CleburnePolitics.com Online News and Commentary

School Board Violated Open Meetings Law May 12

copyright 2007 by Micki Nellis
Reprint only with permission
May 30, 2007


The Cleburne ISD School Board met illegally the night of May 12, according to provisions of the Texas Open Meetings Act published at http://www.oag.state.tx.us/opinopen/2006oma_text.pdf

In this document, a meeting is defined as, among other things, a gathering at which a quorum of school board members is present. (Section Bii)

The law also says that notice of meetings must be posted at least 72 hours prior to the meeting, and the meeting must be open to the public. No notice was posted. No minutes were taken.

Every school board member gathered at the CISD Administration building to await and discuss the announcement of school board election results. Present were school board members Brad Allen, Brad Mead, Jennifer Dugger, Donna Boles, Stu Madison, Brent Easdon, and Teddy Martyniuk. Also present was school superintendent Robert Damron.

The Texas Open Meetings law does exempt social functions.
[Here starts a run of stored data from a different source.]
First-principles data

transition-state theory with Eckart tunneling on ωB97M-V//ωB97X-D3(BJ) predicts that the homogeneous gas-phase silylation step GaF3 + Si2H6 → Ga(SiH3)F2 + SiH3F (remark: not checked against measurements) has a log10 of the ratio of reaction rate to collision rate at 100 °C in the high-pressure limit of -9.7, a log10 of the ratio of reaction rate to collision rate at 200 °C in the high-pressure limit of -8.7, a log10 of the ratio of reaction rate to collision rate at 300 °C in the high-pressure limit of -8.0 and a log10 of the ratio of reaction rate to collision rate at 400 °C in the high-pressure limit of -7.5.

DFT results

Cu2SiTe3 (Cc) | r2SCAN | density 5.73 g/cm³ | energy above competing phases 23 meV/atom | cohesive energy 3.32 eV/atom; vs experiment: Cu2SiTe3 (cubic or tetragonal): density 5.47 g/cm³ (300 K)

Simulation summary

C₃₂H₁₆Cl₂GeN₈ (P-1); r2SCAN + spin-orbit coupling; spin splitting of the valence band: 0.00 meV; valence-band spin-splitting constant: 0.00 eV Å; conduction-band spin splitting Δ_c: 0.00 meV; k-linear conduction-band spin-splitting coefficient: 0.00 eV Å
YRuH5 (Immm); hybrid DFT (HSE06); computed smallest direct band-gap energy E_g,dir: 2.48 eV; computed E_g^SOC: 1.19 eV
Pd₃Ni₃Mn₂ (Pmmm); DFT (r2SCAN) (remark: metallic, and in good metals electrons carry most of the heat); bulk-to-shear modulus ratio: 2.19; longitudinal wave velocity: 5.35 km s⁻¹; v_t: 2.85 km s⁻¹; average sound velocity: 3.18 km s⁻¹; T_Debye: 402 K; amorphous limit of the lattice thermal conductivity: 1.1 W m-1 K-1
AgSbSO₂F₆ (P2₁/c); DFT (r2SCAN); elastic stiffness constant C46: 0.7 GPa
MnNdSbO (P4/nmm); DFT (r2SCAN); modulus of rigidity (G): 36.7 GPa; E-modulus: 93.2 GPa; Poisson ratio (ν): 0.27; theoretical density: 6.68 g/cm^3; B: 66.4 GPa; elastic anisotropy (universal index): 0.31
AlAu₂ (Pnma); DFT (r2SCAN); interband ε_2 averaged over 800–2500 nm: 35
Sr2Ag2In (P4/mbm); DFT (r2SCAN); optical reflectivity R at 450 nm: 50 %; optical reflectivity R at 550 nm: 62 %; optical reflectivity R at 633 nm: 60 %; optical reflectivity R at 650 nm: 59 %
ZrCu4ZnAl2 (R-3m); DFT (r2SCAN); formation energy from the elements: -0.25 eV per atom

Calculated properties

non-crystalline SiO2 with 4.1 surface OH groups per square nanometer, reaction O-H* + Mo(PhEt)2 → O-Mo(PhEt)(PhEt·H)* (Mo(PhEt)2 = bis(ethylbenzene)molybdenum) at a full inhibitor layer of trimethoxy(propyl)silane (bound by Si(nPr)(OMe)3 + H* → SiC5H13O2* + CH4O; 2.8 per nm²), less one molecule per cell,, lateral cell area 1.45 nm², under 10 Pa of gas / transition-state theory on rev-vdW-DF2//r²SCAN+rVV10 (remark: not checked against measurements; a spectator ligand has slipped on or left its metal; an unconfirmed saddle; one patch of a glass that a learned potential made; the product can fall back, so it assumes a further step that takes 1 s; the slab has a lower form; with estimated vibrations) / log10 of net reaction events per site per second at 150 °C, disregarding competing reactions: -22.1 / log10 of net reaction events per site per second at 250 °C, disregarding competing reactions: -20.9 / log10 of net reaction events per site per second at 350 °C, disregarding competing reactions: -20.1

{"compound": "InGaSSe", "system": "two-dimensional crystal, +4.8% in-plane uniaxial strain perpendicular to the shortest lattice vector, other dimensions fixed", "method": "PBE", "calculated band gap Eg [eV]": 1.12}
{"compound": "tetragonal ordered RbCl0.5Br0.5", "space_group": "P4/mmm", "system": "+3% biaxial strain parallel to (001)", "method": "PBE", "calculated band gap Eg [eV]": 3.98}
{"compound": "orthorhombic AlB2N3", "space_group": "Fmm2", "method": "rev-vdW-DF2", "calculated band gap Eg [eV]": 2.20}
{"compound": "hexagonal ordered W0.25Mo0.75S2", "space_group": "P-6m2", "system": "-2.4% biaxial strain parallel to (0001)", "method": "optB88-vdW", "calculated band gap Eg [eV]": 0.96}
{"compound": "tetragonal Ca3LaGe8", "space_group": "P-4m2", "system": "-0.5% biaxial strain parallel to (100)", "method": "PBE", "calculated band gap Eg [eV]": 0.00}
{"compound": "rhombohedral Bi2STe2", "space_group": "R3m", "experimental value": "Bi2STe2 (R-3m): band gap = 0.22 eV (polycrystal, from the Seebeck coefficient against temperature)", "method": "HSE06@PBE", "calculated band gap Eg [eV]": 0.97}
{"compound": "tetragonal KLiSe", "space_group": "P4/nmm", "system": "+1.6% axial strain in the [100] direction", "method": "HSE06", "calculated band gap Eg [eV]": 3.60}
{"compound": "Be4Se3S", "space_group": "P-43m", "system": "-3% biaxial strain in the (111) plane", "method": "PBE+D3(BJ)", "calculated band gap Eg [eV]": 2.33}
{"compound": "monoclinic silver(II) oxide", "experimental value": "band gap = 1.1 eV (upper end of a quoted experimental range)", "method": "HSE06@PBE", "remark": "doubtful: the step to a band edge, which was taken from another method's bands, may not hold here", "calculated band gap Eg [eV]": 0.59}
{"compound": "trigonal Ga2NP", "space_group": "P3m1", "method": "B3LYP", "remark": "doubtful: the k-mesh, or the interpolation on it, may be too coarse", "calculated band gap Eg [eV]": 0.48}
{"compound": "orthorhombic Al3B5N8", "space_group": "Pmm2", "method": "PBE", "calculated band gap Eg [eV]": 3.49}
{"compound": "orthorhombic VHfTa2C2", "space_group": "Amm2", "system": "at 6 GPa", "method": "r2SCAN", "calculated band gap Eg [eV]": 0.00}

First-principles data

Formula, Symmetry, Method, Remark, Energy of mixing from La2SiBr2 and La2GeBr2 in the R-3m structure [meV/atom]
monoclinic Br4 Ge1 La4 Si1, "P2/m, #10", LDA, doubtful: it includes the strain energy of another functional's geometry, -0.016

First-principles data

- perovskite TiYO3: r²SCAN+D4 site-resolved spin magnetic moment of Ti 0.65 μB [lab value: ordered moment = 0.77 μB (powder, for Ti, low temperature, neutron diffraction)]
Computed values

[ωB97X-D3(BJ)] activated complex in the gas-phase reaction between CH₃CH₂OH and SiF(OSiH₃)₃ yielding HF and Si(OSiH₃)₃(OCH₂CH₃), singlet path; second reactant: a molecular model of a fluoride; surface modeled: silica: length of the breaking H–O bond = 1.06 Å, Mayer bond order of the breaking H–O bond = 0.66, length of the breaking Si–F bond = 2.10 Å, Mayer bond order of the breaking Si–F bond = 0.44, distance between the H and F atoms of the bond being made = 1.35 Å, Mayer bond order (MBO) of the H–F bond being formed = 0.27
[ωB97X-D3(BJ)] gas-phase reaction MoO2Br2 + B(OH)(OSiH3)2 → MoO(OB(OSiH3)2)(OH)Br2, second reactant: a molecular model of boron's hydroxyl; surface modeled: silica: hydrogen–oxygen distance across the broken bond in the product = 4.08 Å, Mayer bond index for the cleaved H-O bond in the product = 0.00, distance between the newly bonded Mo and O atoms in the product = 1.85 Å, MBO of the newly formed Mo–O bond in the product = 0.95, distance between the newly bonded H and O atoms in the product = 0.97 Å, MBO of the newly formed H–O bond in the product = 0.92
[ωB97X-D3(BJ)] the reactant complex of the gas-phase reaction Hf(CH3O)3Cp + Si(OH)(NH2)3 → Hf(OSi(NH2)3)(CH3O)2Cp + CH3OH, singlet; second reactant: a molecular model of a silanol on nitride; surface modeled: silicon nitride: r(H–O) for the bond made in the reaction = 1.67 Å, Mayer bond index of the H-O bond that the reaction creates = 0.11
[ωB97X-D3(BJ)] gas-phase reaction C6H5NH2 + Si(OCH3)(OSiH3)3 → Si(OH)(OSiH3)3 + C6H5NHCH3, second reactant: a molecular model of a methoxy group; surface modeled: silica: length of the newly formed H–O bond in the first product = 0.96 Å, Mayer bond order (MBO) of the newly formed H–O bond in the first product = 0.93, d(C–N) of the new bond in the second product = 1.45 Å, Mayer bond index for the C-N bond formed in the second product = 1.03, q(C) (Hirshfeld, reaction site, second product) = -0.07 e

Calculated properties

Formula  Symmetry  Method  Result
In2 Mg1 Se2 Te2  C2  DFT (r2SCAN)  average distance between Se and its 3 nearest neighbours 2.619 Å
Se7 Te1 W4  Cm  r²SCAN+rVV10  average distance between Se and its 3 nearest neighbours 2.534 Å; average distance between Te and its 3 nearest neighbours 2.705 Å
SnPt2S2Te3Se  Cm  r²SCAN+D3(BJ)  average distance between Se and its 3 nearest neighbours 2.555 Å; average distance between Te and its 3 nearest neighbours 2.708 Å
S1 Se2 Sn2  Pm  r²SCAN+rVV10  average distance between Se and its 3 nearest neighbours 2.764 Å; average distance between S and its 3 nearest neighbours 2.729 Å
Nb2 Pd1 S4 Se1 Te1  Cm  r²SCAN+D3(BJ)  average distance between Se and its 3 nearest neighbours 2.572 Å; average distance between Te and its 3 nearest neighbours 2.752 Å
Ga4 S2 Se1 Te1  Cm  HSE06+D3  average distance between Se and its 3 nearest neighbours 2.475 Å; average distance between Te and its 3 nearest neighbours 2.613 Å
Hf2 Pt1 S1 Se3 Te2  Cm  r²SCAN+D3(BJ)  average distance between Se and its 3 nearest neighbours 2.630 Å; average distance between S and its 3 nearest neighbours 2.454 Å
Ba2Cu2SSe2  C2/m  DFT (r2SCAN)  average distance between Se and its 3 nearest neighbours 2.545 Å
S5 Se2 Sn3 Ta1 Te1  Pm  r²SCAN+rVV10  average distance between Se and its 3 nearest neighbours 2.688 Å; average distance between Te and its 3 nearest neighbours 2.893 Å
Cs2 K1 La3 Se3 Te3  P1  DFT (r2SCAN)  average distance between Se and its 3 nearest neighbours 3.041 Å
Cs2Au2Zn2Te3Se  Cm  hybrid DFT (HSE06)  average distance between Se and its 3 nearest neighbours 2.484 Å; average distance between Te and its 3 nearest neighbours 2.667 Å
Al1 In1 S3 Se1 Zn1  P1  hybrid DFT (HSE06)  average distance between Se and its 3 nearest neighbours 2.482 Å
Se3 Sn1 Te1 Zn2  Cm  DFT (r2SCAN)  average distance between Se and its 3 nearest neighbours 2.509 Å; average distance between Te and its 3 nearest neighbours 2.677 Å
Se1 Sn3 Te7 Zr1  Pm  rVV10  average distance between Se and its 3 nearest neighbours 2.847 Å; average distance between Te and its 3 nearest neighbours 3.071 Å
formula; symmetry; case; functional; remark; result; expt.
hexagonal Laves phase Mg2Ca; -; -; GGA-PBEsol; -; volume 27.6 Å³/atom; volume 28.74 Å³/atom (293 K, diffraction)
wadeite-type potassium tetrasilicate; -; -; PET-OMat (a learned potential that was trained on PBE), at its own relaxed structure and not DFT's; -; energy of formation -2.62 eV/atom; K2Si4O9 (P-1): formation enthalpy -4310 kJ/mol, or -2.98 eV/atom (298 K, thermochemical tables)
Cr3Si-type triniobium aluminide; -; -; r²SCAN; -; lattice constant a 5.182 Å; a = 5.187 Å (Cr3Si type)
CsSbSe2; P2_1/c, no. 14; -; revPBE; -; energy of formation -0.70 eV/atom; -
cobalt triantimonide; Im-3, no. 204; -; GGA-PBE; -; lattice constant a 9.119 Å; a = 9.034 Å (skutterudite, 298 K)
CsGdZnTe3; Cmcm; -; vdW-DF-cx; -; "lattice constant a 4.381 Å; lattice constant b 16.630 Å; lattice constant c 11.621 Å"; a = 4.416, b = 16.715, c = 11.699 Å (153 K, X-ray diffraction, on the paper's own axes)
La3CuGeSe7; P63; -; HSEsol; -; "lattice constant a 10.660 Å; lattice constant c 6.084 Å"; a = 10.725 Å (hexagonal)
NaNO2; Imm2; -; LAK; -; volume 12.4 Å³/atom; volume 13.00 Å³/atom (30 K, diffraction)
VMgLiO4; Cmcm, no. 63; -; revPBE+D3; -; volume 10.7 Å³/atom; volume 10.80 Å³/atom (293 K, diffraction)
gamma-copper iodide; F-43m, no. 216; -; BLYP; of the electrons alone, at long wavelengths; "refractive index 2.47; birefringence 0.000"; refractive index 2.346 (at 589 nm, 298 K)
hexagonal cerium sesquioxide; -; -; r2SCANh; -; calculated least direct gap 2.07 eV; band gap 2.4 eV
K4GeP4S12; C2/c, no. 15; at the r2SCAN+rVV10 geometry; mTASK; -; calculated band gap 3.22 eV; K4GeP4S12 (monoclinic): band gap 3.0 eV (single crystal)
K2AgVS4; Fddd; -; rVV10; -; calculated least direct gap 1.34 eV; -
dolomite calcium magnesium carbonate; -; -; PBE0; of the electrons alone, at long wavelengths; "refractive index 1.60; birefringence 0.162"; refractive index 1.62 (dolomite, single average value for birefringent mineral powder), size of the birefringence 0.18 (dolomite, single crystal)
Ga3CuK2Se6; C2/c, no. 15; at the r2SCAN+rVV10 geometry; B3LYP; -; calculated least direct gap 2.66 eV; -
C15 Fe2Lu; Fd-3m, no. 227; -; r2SCANh; -; "spin moment of Lu 0.56 μB; spin moment of Fe 2.83 μB"; ordered moment 1.67 μB (for Fe, polarized neutron scattering)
Simulation summary

AgHg2AlS4 in I-42m by GGA-PBEsol → mean atomic volume 22.9 Å³ per atom
PtSe2 in Pnnm by PET-MAD-S 1.6 (machine-learned potential) (remark: doubtful: it relaxed to a cell whose proportions differ from the given one's by over 8%) → mean atomic volume 20.7 Å³ per atom [measured: PtSe2 (P-3m1): volume = 20.18 Å³/atom (diffraction)]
DFT results

| Formula | Symmetry | Case | Functional | Remark | Result |
|---|---|---|---|---|---|
| SnGeSi4 | P3m1 | +1.6% uniaxial strain along [0001] | r²SCAN | - | density of states N(E) averaged over approximately E_F ± 0.4 eV 0.080 states/eV per atom; strain-induced change in total energy 2.928 meV/atom; uniaxial tensile stress (negative in compression) 2.535 GPa |
| chalcopyrite ZnSiSb2 | - | - | r²SCAN | - | average volume per atom 27.5 Å³/atom |
| CsYIn2I4Br2 | P1 | +2% axial strain in the [001] direction | PBEsol | without LO-TO splitting | highest Γ-point phonon frequency 176 cm^-1 |
| MgPb2SnTe4 | P2/m | - | TPSS | doubtful: it includes the strain energy of another functional's geometry | heat of formation -0.50 eV atom⁻¹ |
| Sr2MgAg | P4mm | - | r²SCAN | - | average volume per atom 33.7 Å³/atom |
| ScZrZnCd | I4/mmm | - | r²SCAN | - | ρ_calc 6.493 g/cm3; average nearest-neighbor distance ⟨d_NN⟩ 2.948 Å; unit cell dimension a 4.747 Å; lattice constant c 14.25 Å; average nearest-neighbor distance at the 14-coordinate Sc site 3.149 Å |
| ZrV4W | F-43m | - | rev-vdW-DF2 | - | average volume per atom 15.1 Å³/atom |
| Ti5WZn2 | I4/mmm | - | HSE06 | - | theoretical bandgap energy 0.00 eV |
| orthorhombic copper germanium selenide | - | -0.5% equibiaxial strain in (010) | PBEsol | without LO-TO splitting | highest Γ-point phonon frequency 264 cm^-1 |
| Os3Al | Fm-3m | - | TM | - | density of states N(E) averaged over approximately E_F ± 0.2 eV 1.025 states/eV per atom; average band velocity magnitude at E_F 2.557 10⁵ m/s |
| LiThNSe | R-3m | +2.25% [11-20]/[1-100] shear strain | HSE06 | - | average nearest-neighbor distance ⟨d_NN⟩ 2.413 Å; minimum first-shell coordination distance d_min of Se 2.486 Å; distance from Se to its farthest first-shell neighbor 2.614 Å |
| SnZrS2Te2 | Cm | - | rVV10 | - | density of states N(E) averaged over approximately E_F ± 0.2 eV 0.357 states/eV per atom; VRH shear modulus G 10.22 GPa; modulus of elasticity (Hill average) 27.33 GPa; polycrystalline Poisson's ratio ν (Hill average) 0.338 |
| BeHg3Te4 | P3m1 | - | HSE06 | - | theoretical lowest direct bandgap 0.428 eV |
| K2Ca2AsP | P-4m2 | - | r²SCAN | - | min. optical phonon freq. at Γ (imag. as negative) 71.17 cm^-1; average ε_∞ 5.247; long-wavelength refractive index n_∞ averaged over polarisation directions 2.291 |
| BeCdO2 | I-42d | at 3 GPa | GLLB-SC | - | theoretical bandgap energy 3.10 eV |
| FeO | Cmc21 | on the lattice of MnO | PBEsol+DMFT | - | largest paramagnetic-state d-shell local moment at long times 3.817 μ_B; largest instantaneous d-electron local moment 3.841 μ_B |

Ag3 Al4 Ca2 Ga1 (P-4m2)
functional: r²SCAN
formation energy: -0.29 eV per atom

Al1 O6 V3 (C2)
functional: r2SCAN+U
formation energy: -2.66 eV per atom

Cu1 La2 S5 Sc1 (Cmc2_1)
functional: r²SCAN
formation energy: -2.08 eV per atom

C24H24O18Yb2 (P-1)
functional: r2SCAN+rVV10
formation energy: -0.81 eV per atom

Ag1 Pd2 Sc4 Zn1 (R-3m)
functional: r²SCAN
formation energy: -0.61 eV per atom

Np1 O6 Sc1 Sr1 (P-31c)
functional: r²SCAN
formation energy: -3.18 eV per atom

Hf1 Ir3 Mg2 (Cmmm)
functional: r²SCAN
formation energy: -0.74 eV per atom

NaCoZrSe3 (P21/m)
functional: r²SCAN
formation energy: -1.20 eV per atom

Co2 Pt1 Zr8 (C2/m)
functional: r²SCAN
formation energy: -0.26 eV per atom

cesium hexachloroplutonate(IV) (P-3m1)
functional: r2SCAN+rVV10
formation energy: -2.35 eV per atom
measured: formation enthalpy -466.9 kcal/mol (298 K, solution calorimetry)

elemental silicon (Cmcm)
functional: r²SCAN
formation energy: 0.13 eV per atom

Pb1 Pd1 Ti1 (F-43m)
functional: r²SCAN
formation energy: -0.38 eV per atom

Ba3TaN3Cl2 (P63cm)
functional: r²SCAN
formation energy: -1.88 eV per atom

Ho3 Pr1 Rb4 Se8 (R-3m)
functional: r2SCAN+rVV10
formation energy: -2.03 eV per atom

K2CeBiS4 (P2/m)
functional: r2SCAN+rVV10
formation energy: -1.55 eV per atom

Bi2 Ho1 Li3 S6 (C2/m)
functional: r²SCAN
formation energy: -1.27 eV per atom

calcium monoselenide (P6_3/mmc)
functional: r2SCAN+rVV10
formation energy: -2.26 eV per atom
measured: CaSe (Fm-3m): formation enthalpy -88 kcal/mol (298 K)

Al3 Ca2 Rh1 (R-3m)
functional: r²SCAN
formation energy: -0.55 eV per atom

Ag2 Au4 Zn1 (Cmmm)
functional: r²SCAN
formation energy: -0.06 eV per atom

Al1 Mg5 Sn4 (P4/mmm)
functional: r²SCAN
formation energy: -0.05 eV per atom

Rh1 Sb2 Zr6 (P-62m)
functional: r²SCAN
formation energy: -0.74 eV per atom

Ag1 Lu1 Ra1 S3 (C2/m)
functional: r²SCAN
formation energy: -1.79 eV per atom

Hf1 Mo1 O6 Pa1 (P-31c)
functional: r2SCAN+U
formation energy: -3.21 eV per atom

Au1 Ca2 Sr1 (Pnma)
functional: r²SCAN
formation energy: -0.47 eV per atom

The exact wording in Section B(iv) is “The term does not include the gathering of a quorum of a governmental body at a social function unrelated to the public business that is conducted by the body…”

However, since board members discussed the election, the results of the election, and openly cheered when news of the two incumbents’ re-election was announced, this would seem to place the discussion squarely in the realm of school business and not a social function.

Violation of the Open Meetings Law is a misdemeanor punishable to a fine of from $100 to $500 or imprisonment in the county jail from not less than one month nor more than six months, or both a fine and imprisonment.

Texas Attorney General Greg Abbott obtained the state's first criminal indictment by an attorney general of the state's Open Meetings law in June of 2005. It was against a school board president in Upshur County. John Wesley Moore allegedly had private conversations with several school board members to gauge support for a possible severance package for then-Superintendent Dan Noll in return for Noll's resignation, according to Abbott's office.

Texas law prohibits officials from knowingly trying to circumvent the act by secretly deliberating with as few as one other member of the public board. (Reference http://www.rcfp.org/news/2005/0601-foi-openme.html)

At the Mayor’s forum last year, the city declared the forum an official meeting so that councilmen could attend without violating the Open Meetings Law. The forum featured the mayor answering questions from the public. Although no city business was conducted nor voted on, it was necessary to declare it an official meeting. Otherwise it would have been illegal for a quorum of councilmen to attend.